At the Birthplace I buy a book called Elvis Now—Ours Forever, a collection of reminiscences from True Fans edited by Bob Olmetti and Sue McCasland, who was a gate person in the mid-’70s. The book almost throbs in your hands with the intensity of the fans’ devotion.
Jan Lancaster, Tupelo, Mississippi: “Every time I went to Memphis, I went by [Graceland]. ... Like I was eight months pregnant, and my girlfriend and I went up there with our husbands. They went to a skin flick, dropped us off, and I had a coat on so if ELvis sees me he won’t know I’m pregnant. We sat all night long—it was 22 degrees. ...”
Linda Horr, Richmond, Indiana: “I don’t think any fan could love Elvis as much as I do, except maybe, to the fans who have actually met him, the hurt is worse. If that is so, then I thank God for sparing me that kind of pain—for the loss I feel is bad enough.”

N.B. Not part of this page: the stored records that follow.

Relaxed point defects in AsV3Ag4Hg4O16 (Cmc21)

Each is one defect in a periodic cell, named by the atoms that it adds and removes. Nearby atoms may have rearranged, and its site needn't be the most stable one. Unless it was free, the lattice is the bulk crystal's, which may come from another functional.

As in place of one Hg atom (Ag16As5Hg15O64V12, charge +1), loosely relaxed in r2SCAN:
112
Lattice="0 -10.8988 0 7.1633 -5.4494 10.1892 -7.1633 -5.4494 10.1892" pbc="T T T"
O 0.014 -5.294 1.38
O -0.036 -10.754 1.508
V 0.087 -6.971 1.785
As -0.029 -1.517 1.828
Ag -0.102 -9.543 3.541
O 0.052 -7.231 3.526
O 0.018 -1.875 3.504
Ag -0.007 -4.238 3.613
O 2.111 -10.418 3.856
O 2.199 -4.942 3.949
O -2.19 -10.521 4.021
O -2.157 -5.047 4.019
Hg -1.824 -12.306 5.12
Hg 1.799 -12.21 5.068
Hg -1.764 -6.861 5.137
Hg 1.755 -6.786 5.14
O 1.405 -14.025 6.213
O -1.46 -14.072 6.272
O -1.508 -8.687 6.285
O 1.346 -8.663 6.302
O -0.058 -11.057 6.531
O 0.039 -5.562 6.51
Ag -3.588 -4.027 6.479
O 3.655 -11.78 6.594
Ag 3.572 -3.995 6.639
Ag 3.59 -9.422 6.683
O -3.582 -6.37 6.75
O 3.524 -6.361 6.673
O -3.703 -12.039 6.833
Ag -3.645 -9.601 6.789
As -0.071 -9.398 6.897
V 0.011 -3.882 6.884
V 3.587 -12.051 8.343
V 3.629 -6.616 8.407
V -3.78 -12.211 8.535
V -3.51 -6.592 8.462
O 0.043 -14.495 8.604
O -0.108 -9.129 8.598
Ag -0.05 -12.163 8.689
Ag 0.157 -6.753 8.662
O 3.569 -13.709 8.764
O 3.64 -8.286 8.812
O 2.146 -11.288 8.931
O -3.624 -8.26 8.882
O -2.021 -5.93 9.021
O 5.079 -5.869 8.976
O -5.128 -11.321 9.064
O 4.969 -11.313 9.057
O 2.238 -5.887 9.135
O -3.947 -13.936 9.154
O -2.346 -11.535 9.16
O -4.822 -5.67 9.2
Hg -1.615 -15.098 10.248
Hg 5.507 -15.033 10.176
As -5.128 -14.888 10.19
Hg 1.871 -14.923 10.187
Hg -1.847 -9.578 10.161
Hg 1.815 -9.591 10.189
Hg -5.472 -9.501 10.248
Hg 5.406 -9.486 10.189
O 5.874 -13.224 11.282
O 1.468 -13.092 11.296
O -1.435 -7.693 11.283
O -5.771 -7.622 11.315
O -1.392 -13.261 11.372
O -5.616 -13.089 11.376
O 1.404 -7.834 11.351
O 5.719 -7.679 11.382
O -3.836 -15.29 11.493
O -0.08 -10.813 11.548
O 0.075 -16.251 11.579
Ag -3.564 -6.885 11.705
O 3.616 -15.447 11.803
Ag 3.739 -12.362 11.789
Ag -3.472 -12.221 11.825
O 3.65 -10.017 11.772
O -3.589 -9.886 11.75
Ag 3.509 -6.887 11.794
As 0.019 -12.465 11.949
V -0.008 -7.028 11.962
V -3.713 -15.082 13.336
V 3.576 -15.203 13.525
V 3.604 -9.76 13.497
V -3.561 -9.65 13.494
O 0.027 -12.737 13.637
O -0.091 -18.18 13.698
Ag 0.048 -9.63 13.714
O -2.275 -15.861 13.813
Ag -0.053 -15.12 13.79
O -3.686 -13.47 13.879
O 3.623 -13.529 13.913
O 3.558 -8.094 13.917
O -3.542 -7.978 13.929
O 2.169 -10.528 14.09
O -2.141 -10.432 14.102
O 2.125 -15.917 14.159
Hg -1.805 -17.655 15.223
Hg 1.724 -17.718 15.263
Hg 1.83 -12.308 15.264
Hg -1.783 -12.181 15.285
O 1.432 -19.584 16.313
O -1.418 -14.038 16.3
O -1.398 -19.559 16.421
O 1.449 -14.112 16.396
O -0.077 -16.457 16.661
O 0.049 -11.054 16.686
V -0.023 -14.774 17.026
As 0.023 -9.381 17.014
O 0.136 -19.974 18.696
O -0.031 -14.45 18.74
Ag -0.119 -17.646 18.793
Ag 0.186 -12.106 18.899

Part of it, of course, is his music. He really could sing, and except for a sterile period in the ‘60s when he was acting in mostly awful movies with mostly awful soundtracks, he made a whole lot of good records—”Jailhouse Rock,” “Heartbreak Hotel,” “Suspicious Minds” ... “Burnin’ Love,” and many more that don’t get played much on the radio. Elvis croons continuously over the P.A. system at the souvenir-store plaza across from Graceland, and as you wander around you often find yourself thinking when a new song comes on, Yeah, that was a pretty good one, too.